According to the article on Pierre Van Paassen, which city and country did he immigrate to in 1911?

• _Text provided_:

######

The Strange Career of Pierre Van Paassen

The Strange Career of Pierre Van Paassen

Pierre Van Paassen lived a life of contradictions. He was a pacifist who set aside his principles to serve in the Canadian military and later returned to pacifism of a sort. He was a journalist who made up stories and bounced around jobs from Canada to the United States, Europe, and Palestine.  The longest continuity in Van Paassen’s work was his support for Zionism and the new state of Israel. What can we make of a life like his?

Life started for Van Paassen in a militant Calvinist household in Gorinchem, Netherlands. He wrote about his upbringing in numerous books, including one of his bestsellers, The Forgotten Ally. In 1911, Van Paassen immigrated to Toronto, Canada, where he left behind the Reformed Christianity of his parents to become a Methodist pastor. In 1914, he married Ethel Ann Russell, before separating from her and remarrying, this time a Gorinchem native named Cornelia Machelina Sizoo.

A writer more than anything else, Van Paassen spent much of his career in journalism. He worked for several newspapers, most notably as a foreign correspondent for the Toronto Star. Many of his stories were about war and racial violence. He penned articles about the dangers of National Socialism, comparisons between the Nazi party and KKK, and Nazi brutality towards Jews. Late in life, he wrote about the injustices faced by African Americans. Ironically, given his opposition to racial bigotry, the Toronto Star fired him in 1936 for his anti-Catholic, left-wing biases.

Van Paassen discovered his passion in the 1930s when he began to devote much of his time and energy to the Zionist cause. He found himself entranced by the trials and triumphs of the ancient Israelites. He became a Zionist activist, believing that Zionism was the “Social Gospel of Judaism” and that the Jewish people would create a model state.

To support the cause Van Paassen spoke to Christian and Jewish congregations. He joined the short-lived Pro-Palestinian Federation in the United States and served as chairman for the Committee for a Jewish Army for Stateless and Palestinian Jews. Van Paassen found himself writing letters and statements to President Franklin D. Roosevelt and Prime Minister Winston Churchill on behalf of Zionist Committees. His sympathy for the persecuted Jewish population and the state of Israel never wavered throughout his life.

For all his activism, Van Paassen remained a writer at heart. He became an independent author after the Toronto Star let him go. His main interests were Zionism and his hometown of Gorinchem. His first book, the autobiographical Days of our Years (1939), was an instant bestseller. The Forgotten Ally (1943), about the contributions of Jews to the war effort, also reached bestseller status. His desire to tell vivid stories led him to make up material and commit factual errors, however. Earth Could be Fair (1946), ostensibly about Gorinchem during the war and based on family letters, was totally fabricated, for example.

Although Van Paassen’s writings were marred by errors and fabrications, readers loved them. “Van Paassen was a prolific writer who used his journalistic skills to warn against the dangers of National Socialism and to speak on behalf of the persecuted Jews,” Gerlof Homan concluded in his Origins article in 2014. “Unfortunately, much of his other writing has limited historical value as he tended to fictionalize events and individuals including aspects of his own life.” The flaws in Van Paassen’s books do not negate Van Paassen’s intuitive understanding of what interested readers or his impact as a supporter of Zionism.

######

• _Provided data_:

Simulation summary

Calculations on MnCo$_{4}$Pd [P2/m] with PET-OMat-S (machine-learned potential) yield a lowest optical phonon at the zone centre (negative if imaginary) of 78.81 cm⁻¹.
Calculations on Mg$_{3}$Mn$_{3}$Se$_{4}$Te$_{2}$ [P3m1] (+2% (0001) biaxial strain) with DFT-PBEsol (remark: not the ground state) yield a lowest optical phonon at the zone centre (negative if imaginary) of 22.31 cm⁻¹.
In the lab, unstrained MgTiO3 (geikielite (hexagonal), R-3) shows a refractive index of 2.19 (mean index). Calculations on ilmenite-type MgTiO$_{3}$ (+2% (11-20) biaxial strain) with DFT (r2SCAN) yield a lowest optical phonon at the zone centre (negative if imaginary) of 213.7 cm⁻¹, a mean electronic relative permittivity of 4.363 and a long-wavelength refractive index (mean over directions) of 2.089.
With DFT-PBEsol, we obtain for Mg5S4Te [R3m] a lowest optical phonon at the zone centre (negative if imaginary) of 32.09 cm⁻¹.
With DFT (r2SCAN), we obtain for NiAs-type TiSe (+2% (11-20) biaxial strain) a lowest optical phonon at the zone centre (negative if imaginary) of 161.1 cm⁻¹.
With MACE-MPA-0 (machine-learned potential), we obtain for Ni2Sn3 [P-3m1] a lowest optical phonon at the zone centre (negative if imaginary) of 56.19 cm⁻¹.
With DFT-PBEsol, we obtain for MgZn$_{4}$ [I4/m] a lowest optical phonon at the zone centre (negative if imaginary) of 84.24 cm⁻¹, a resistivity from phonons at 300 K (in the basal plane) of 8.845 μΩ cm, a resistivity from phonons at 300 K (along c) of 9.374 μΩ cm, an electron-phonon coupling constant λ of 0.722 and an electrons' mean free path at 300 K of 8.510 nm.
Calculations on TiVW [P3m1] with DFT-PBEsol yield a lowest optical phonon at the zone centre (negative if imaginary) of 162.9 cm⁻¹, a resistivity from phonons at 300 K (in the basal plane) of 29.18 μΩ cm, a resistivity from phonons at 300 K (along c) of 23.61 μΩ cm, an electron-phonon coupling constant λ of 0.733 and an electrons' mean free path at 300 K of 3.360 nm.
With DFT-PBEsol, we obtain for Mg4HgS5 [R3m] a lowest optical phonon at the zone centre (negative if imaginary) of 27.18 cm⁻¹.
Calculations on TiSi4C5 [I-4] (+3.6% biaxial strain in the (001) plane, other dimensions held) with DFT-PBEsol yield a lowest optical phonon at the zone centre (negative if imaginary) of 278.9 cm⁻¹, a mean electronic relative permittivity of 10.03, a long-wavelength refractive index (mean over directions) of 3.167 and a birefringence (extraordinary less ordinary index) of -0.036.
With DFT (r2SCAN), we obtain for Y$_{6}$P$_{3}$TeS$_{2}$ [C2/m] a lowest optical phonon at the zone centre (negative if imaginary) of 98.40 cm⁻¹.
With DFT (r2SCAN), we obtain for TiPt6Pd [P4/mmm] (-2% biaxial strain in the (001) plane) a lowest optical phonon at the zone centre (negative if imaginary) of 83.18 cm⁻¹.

######

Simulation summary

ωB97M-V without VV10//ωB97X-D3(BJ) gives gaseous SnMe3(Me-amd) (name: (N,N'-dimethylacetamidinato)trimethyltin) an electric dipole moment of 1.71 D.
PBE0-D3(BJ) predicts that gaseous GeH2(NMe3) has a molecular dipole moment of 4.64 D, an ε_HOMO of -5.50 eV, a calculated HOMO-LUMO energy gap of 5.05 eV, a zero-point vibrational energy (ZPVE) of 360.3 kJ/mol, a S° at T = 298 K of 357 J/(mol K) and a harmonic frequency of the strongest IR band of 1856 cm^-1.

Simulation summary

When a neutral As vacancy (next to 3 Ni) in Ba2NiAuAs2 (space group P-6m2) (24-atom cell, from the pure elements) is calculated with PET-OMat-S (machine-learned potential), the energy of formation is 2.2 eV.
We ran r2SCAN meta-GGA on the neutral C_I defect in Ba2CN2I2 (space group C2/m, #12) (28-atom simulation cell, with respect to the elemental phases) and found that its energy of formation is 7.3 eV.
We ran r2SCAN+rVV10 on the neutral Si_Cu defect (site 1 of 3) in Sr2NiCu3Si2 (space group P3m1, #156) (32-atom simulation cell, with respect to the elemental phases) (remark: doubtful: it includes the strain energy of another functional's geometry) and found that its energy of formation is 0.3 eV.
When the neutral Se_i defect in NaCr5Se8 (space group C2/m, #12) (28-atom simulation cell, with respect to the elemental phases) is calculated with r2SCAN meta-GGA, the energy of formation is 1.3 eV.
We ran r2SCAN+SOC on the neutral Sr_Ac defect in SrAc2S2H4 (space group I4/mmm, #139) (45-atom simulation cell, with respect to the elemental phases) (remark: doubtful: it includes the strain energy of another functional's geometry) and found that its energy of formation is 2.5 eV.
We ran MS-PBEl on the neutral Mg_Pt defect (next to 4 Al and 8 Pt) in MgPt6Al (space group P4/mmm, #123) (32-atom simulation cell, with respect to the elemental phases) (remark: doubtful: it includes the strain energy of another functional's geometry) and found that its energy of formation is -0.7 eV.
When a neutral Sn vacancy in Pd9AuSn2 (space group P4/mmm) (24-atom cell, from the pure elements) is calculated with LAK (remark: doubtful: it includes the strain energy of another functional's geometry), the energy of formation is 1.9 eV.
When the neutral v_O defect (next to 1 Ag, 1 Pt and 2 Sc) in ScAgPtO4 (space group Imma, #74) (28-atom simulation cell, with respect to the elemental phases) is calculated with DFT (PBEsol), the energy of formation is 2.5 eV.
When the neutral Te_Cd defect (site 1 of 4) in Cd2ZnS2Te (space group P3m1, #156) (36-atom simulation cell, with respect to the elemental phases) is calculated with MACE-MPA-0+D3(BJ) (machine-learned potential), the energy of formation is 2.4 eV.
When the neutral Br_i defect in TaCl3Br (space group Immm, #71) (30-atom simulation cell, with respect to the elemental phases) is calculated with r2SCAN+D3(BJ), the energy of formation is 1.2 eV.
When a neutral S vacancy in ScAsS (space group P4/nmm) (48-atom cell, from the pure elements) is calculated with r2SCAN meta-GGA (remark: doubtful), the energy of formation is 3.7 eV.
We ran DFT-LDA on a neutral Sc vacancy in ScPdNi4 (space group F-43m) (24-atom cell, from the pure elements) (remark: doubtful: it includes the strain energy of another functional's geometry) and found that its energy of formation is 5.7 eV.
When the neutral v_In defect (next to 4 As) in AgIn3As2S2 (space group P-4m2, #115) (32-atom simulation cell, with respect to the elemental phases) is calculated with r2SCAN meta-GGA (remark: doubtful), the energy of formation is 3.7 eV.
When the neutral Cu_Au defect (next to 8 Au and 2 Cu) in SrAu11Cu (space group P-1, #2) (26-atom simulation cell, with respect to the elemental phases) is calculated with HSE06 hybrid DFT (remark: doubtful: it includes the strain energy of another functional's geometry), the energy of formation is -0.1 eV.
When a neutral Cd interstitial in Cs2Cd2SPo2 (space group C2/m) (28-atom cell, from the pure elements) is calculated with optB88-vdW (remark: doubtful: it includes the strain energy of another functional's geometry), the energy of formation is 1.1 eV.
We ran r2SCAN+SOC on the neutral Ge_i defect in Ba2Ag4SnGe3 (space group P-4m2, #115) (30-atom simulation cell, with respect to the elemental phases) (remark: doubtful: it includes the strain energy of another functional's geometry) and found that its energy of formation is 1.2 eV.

######

• _Solution to the problem_:
Toronto, Canada